The International March of the Living and the Miller Center for Community Protection and Resilience at Rutgers University will present a webinar examining the history and lessons of this chapter in human history.

Sept. 15, 2025, marks exactly 90 years since the passage of the infamous Nuremberg Laws in Germany in 1935. The laws, which excluded Jews from nearly all aspects of civic life, were a key step on a path that ultimately led to the murder of six million Jews during the Holocaust.

On Monday, the International March of the Living and the Miller Center for Community Protection and Resilience at Rutgers University will present a webinar examining the history and lessons of this chapter in human history, and how they can be applied to current events in Germany and around the world.

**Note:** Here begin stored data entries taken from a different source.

Relaxed structures: PtCuAl

Films of PtCuAl with (11-20) faces were cut to different thicknesses. Each has the bulk's composition, and bare surfaces. The in-plane lattice was held at the bulk's, and all atoms relaxed.

The (11-20) surface of PtCuAl (P-3m1), 4.2 Å film, relaxed in r2SCAN:
12
Lattice="5.2187 0 0 0 7.3664 0 0 0 15.1213" pbc="T T F"
Al 1.61 1.174 6.428
Al 3.609 6.192 6.428
Cu 0 3.683 6.522
Pt 4.156 1.316 6.596
Cu 2.609 3.683 6.572
Pt 1.063 6.05 6.596
Cu 2.609 0 8.549
Pt 1.063 2.367 8.525
Pt 4.156 4.999 8.525
Cu 0 0 8.599
Al 3.609 2.509 8.693
Al 1.61 4.857 8.693

The (11-20) surface of PtCuAl (P-3m1), 4.2 Å film, relaxed in PBEsol:
12
Lattice="5.2012 0 0 0 7.3482 0 0 0 15.1213" pbc="T T F"
Al 1.579 1.178 6.4
Al 3.622 6.17 6.4
Cu 0 3.674 6.536
Pt 4.128 1.324 6.599
Cu 2.601 3.674 6.606
Pt 1.073 6.024 6.599
Cu 2.601 0 8.515
Pt 1.073 2.35 8.523
Pt 4.128 4.998 8.523
Cu 0 0 8.585
Al 3.622 2.496 8.721
Al 1.579 4.852 8.721

The (11-20) surface of PtCuAl (P-3m1), 6.4 Å film, relaxed in r2SCAN:
18
Lattice="5.2187 0 0 0 7.3664 0 0 0 17.2426" pbc="T T F"
Al 1.656 1.222 6.439
Al 3.562 6.144 6.439
Cu 0 3.683 6.502
Pt 4.207 1.252 6.587
Cu 2.609 3.683 6.588
Pt 1.012 6.115 6.587
Cu 0 0 8.621
Cu 2.609 0 8.621
Pt 1.067 2.411 8.621
Al 3.627 2.483 8.621
Al 1.592 4.883 8.621
Pt 4.152 4.955 8.621
Pt 4.207 1.252 10.656
Cu 0 3.683 10.741
Cu 2.609 3.683 10.654
Pt 1.012 6.115 10.656
Al 1.656 1.222 10.804
Al 3.562 6.144 10.804

The (11-20) surface of PtCuAl (P-3m1), 6.4 Å film, relaxed in PBEsol:
18
Lattice="5.2012 0 0 0 7.3482 0 0 0 17.2426" pbc="T T F"
Al 1.654 1.223 6.423
Al 3.547 6.126 6.423
Cu 0 3.674 6.529
Pt 4.204 1.245 6.591
Cu 2.601 3.674 6.605
Pt 0.997 6.103 6.591
Cu 0 0 8.621
Cu 2.601 0 8.621
Pt 1.079 2.382 8.621
Al 3.638 2.488 8.621
Al 1.563 4.861 8.621
Pt 4.122 4.967 8.621
Cu 2.601 3.674 10.638
Pt 4.204 1.245 10.652
Cu 0 3.674 10.713
Pt 0.997 6.103 10.652
Al 1.654 1.223 10.819
Al 3.547 6.126 10.819

The (11-20) surface of PtCuAl (P-3m1), 8.5 Å film, relaxed in r2SCAN:
24
Lattice="5.2187 0 0 0 7.3664 0 0 0 19.3639" pbc="T T F"
Al 1.446 1.314 6.513
Pt 4.01 1.264 6.499
Cu 2.609 3.683 6.496
Pt 1.208 6.102 6.499
Al 3.773 6.052 6.513
Cu 0 3.683 6.553
Cu 0 0 8.443
Cu 2.609 0 8.582
Al 3.537 2.486 8.558
Al 1.681 4.88 8.558
Pt 0.993 2.477 8.781
Pt 4.226 4.889 8.781
Pt 4.226 1.206 10.583
Pt 0.993 6.161 10.583
Al 1.681 1.197 10.806
Cu 2.609 3.683 10.782
Al 3.537 6.169 10.806
Cu 0 3.683 10.921
Cu 0 0 12.811
Cu 2.609 0 12.868
Pt 1.208 2.419 12.865
Al 3.773 2.369 12.851
Pt 4.01 4.948 12.865
Al 1.446 4.997 12.851

The (11-20) surface of PtCuAl (P-3m1), 8.5 Å film, relaxed in PBEsol:
24
Lattice="5.2012 0 0 0 7.3482 0 0 0 19.3639" pbc="T T F"
Al 1.419 1.314 6.513
Pt 3.983 1.269 6.505
Cu 2.601 3.674 6.501
Al 3.782 6.034 6.513
Pt 1.218 6.08 6.505
Cu 0 3.674 6.563
Cu 0 0 8.436
Cu 2.601 0 8.576
Al 3.518 2.485 8.565
Al 1.684 4.864 8.565
Pt 0.975 2.472 8.79
Pt 4.226 4.876 8.79
Pt 4.226 1.202 10.574
Pt 0.975 6.146 10.574
Al 1.684 1.19 10.799
Cu 2.601 3.674 10.788
Al 3.518 6.159 10.799
Cu 0 3.674 10.928
Cu 0 0 12.801
Cu 2.601 0 12.863
Pt 1.218 2.405 12.859
Al 3.782 2.36 12.851
Pt 3.983 4.943 12.859
Al 1.419 4.989 12.851

Relaxed structures: RuCoSi2

In RuCoSi2, every Co atom was replaced by Ni or Ir. Each began in the structure of RuCoSi2, and the atoms and the lattice relaxed within its symmetry.

RuCoSi2 (P4/mmm), relaxed in r2SCAN (VASP):
{"group": "P4/mmm", "cell": {"a": 2.878, "c": 5.52}, "sites": [["Co", "1b", 0, 0, 0.5], ["Ru", "1a", 0, 0, 0], ["Si", "2h", 0.5, 0.5, 0.2674]]}

RuCoSi2 (P4/mmm), relaxed in AM05 (Quantum ESPRESSO):
{"group": "P4/mmm", "cell": {"a": 2.868, "c": 5.514}, "sites": [["Co", "1b", 0, 0, 0.5], ["Ru", "1a", 0, 0, 0], ["Si", "2h", 0.5, 0.5, 0.2662]]}

RuCoSi2 (P4/mmm), relaxed in SCAN (VASP):
{"group": "P4/mmm", "cell": {"a": 2.857, "c": 5.508}, "sites": [["Co", "1b", 0, 0, 0.5], ["Ru", "1a", 0, 0, 0], ["Si", "2h", 0.5, 0.5, 0.2655]]}

RuNiSi2 (P4/mmm), relaxed in r2SCAN (VASP):
{"group": "P4/mmm", "cell": {"a": 2.908, "c": 5.529}, "sites": [["Ni", "1b", 0, 0, 0.5], ["Ru", "1a", 0, 0, 0], ["Si", "2h", 0.5, 0.5, 0.266]]}

RuNiSi2 (P4/mmm), relaxed in AM05 (Quantum ESPRESSO):
{"group": "P4/mmm", "cell": {"a": 2.902, "c": 5.511}, "sites": [["Ni", "1b", 0, 0, 0.5], ["Ru", "1a", 0, 0, 0], ["Si", "2h", 0.5, 0.5, 0.2647]]}

RuNiSi2 (P4/mmm), relaxed in SCAN (VASP):
{"group": "P4/mmm", "cell": {"a": 2.883, "c": 5.539}, "sites": [["Ni", "1b", 0, 0, 0.5], ["Ru", "1a", 0, 0, 0], ["Si", "2h", 0.5, 0.5, 0.2637]]}

RuIrSi2 (P4/mmm), relaxed in r2SCAN (VASP):
{"group": "P4/mmm", "cell": {"a": 2.992, "c": 5.743}, "sites": [["Ir", "1b", 0, 0, 0.5], ["Ru", "1a", 0, 0, 0], ["Si", "2h", 0.5, 0.5, 0.2463]]}

RuIrSi2 (P4/mmm), relaxed in PBEsol (VASP):
{"group": "P4/mmm", "cell": {"a": 2.985, "c": 5.74}, "sites": [["Ir", "1b", 0, 0, 0.5], ["Ru", "1a", 0, 0, 0], ["Si", "2h", 0.5, 0.5, 0.2456]]}

RuIrSi2 (P4/mmm), relaxed in AM05 (Quantum ESPRESSO):
{"group": "P4/mmm", "cell": {"a": 2.974, "c": 5.739}, "sites": [["Ir", "1b", 0, 0, 0.5], ["Ru", "1a", 0, 0, 0], ["Si", "2h", 0.5, 0.5, 0.2452]]}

“As we teach our students on the March of the Living, Auschwitz was not built overnight and it did not miraculously appear out of the thin air,” said Phyllis Greenberg Heideman, president of the International March of the Living. “The passage of the Nuremberg Laws was a critical and ominous step in this tragic arch which culminated with the murder of six million Jews in the Holocaust and millions of other innocent victims.”

Added Paul Miller, founder of the Miller Center for Community Protection and Resilience at Rutgers University: “90 years ago today, Nazi Germany enacted laws stripping Jews of German citizenship, and from interacting with the German people. These laws were later extended to include blacks, Roma, and other minorities, and led to arrests, imprisonment, executions, and the horrors we know as the Holocaust.”

Miller said the center is committed to working directly with campus administrators and police, as well as community leaders and local law enforcement, to protect Jewish and other minority students and community members from discriminatory acts.

“It is our belief that actions such as these are critical to ensure that what the world said at the end of the Holocaust, ‘Never Again,’ will mean, ‘Never Again,’” he said.

The keynote lecture will be delivered by Stephan Kramer, president of the Agency for the Protection of the Constitution in Thuringia, Germany. The agency is responsible for safeguarding Germany’s free and democratic order and monitoring terrorists, foreign intelligence activities and any other threats to the country’s security.

Kramer previously served as the director of the European Office on antisemitism of the American Jewish Committee in Brussels, secretary general of the Central Council of Jews in Germany and head of the European Jewish Congress in Berlin.

The program will be featured on the JNS social media outlets as well as the International March of the Living YouTube channel.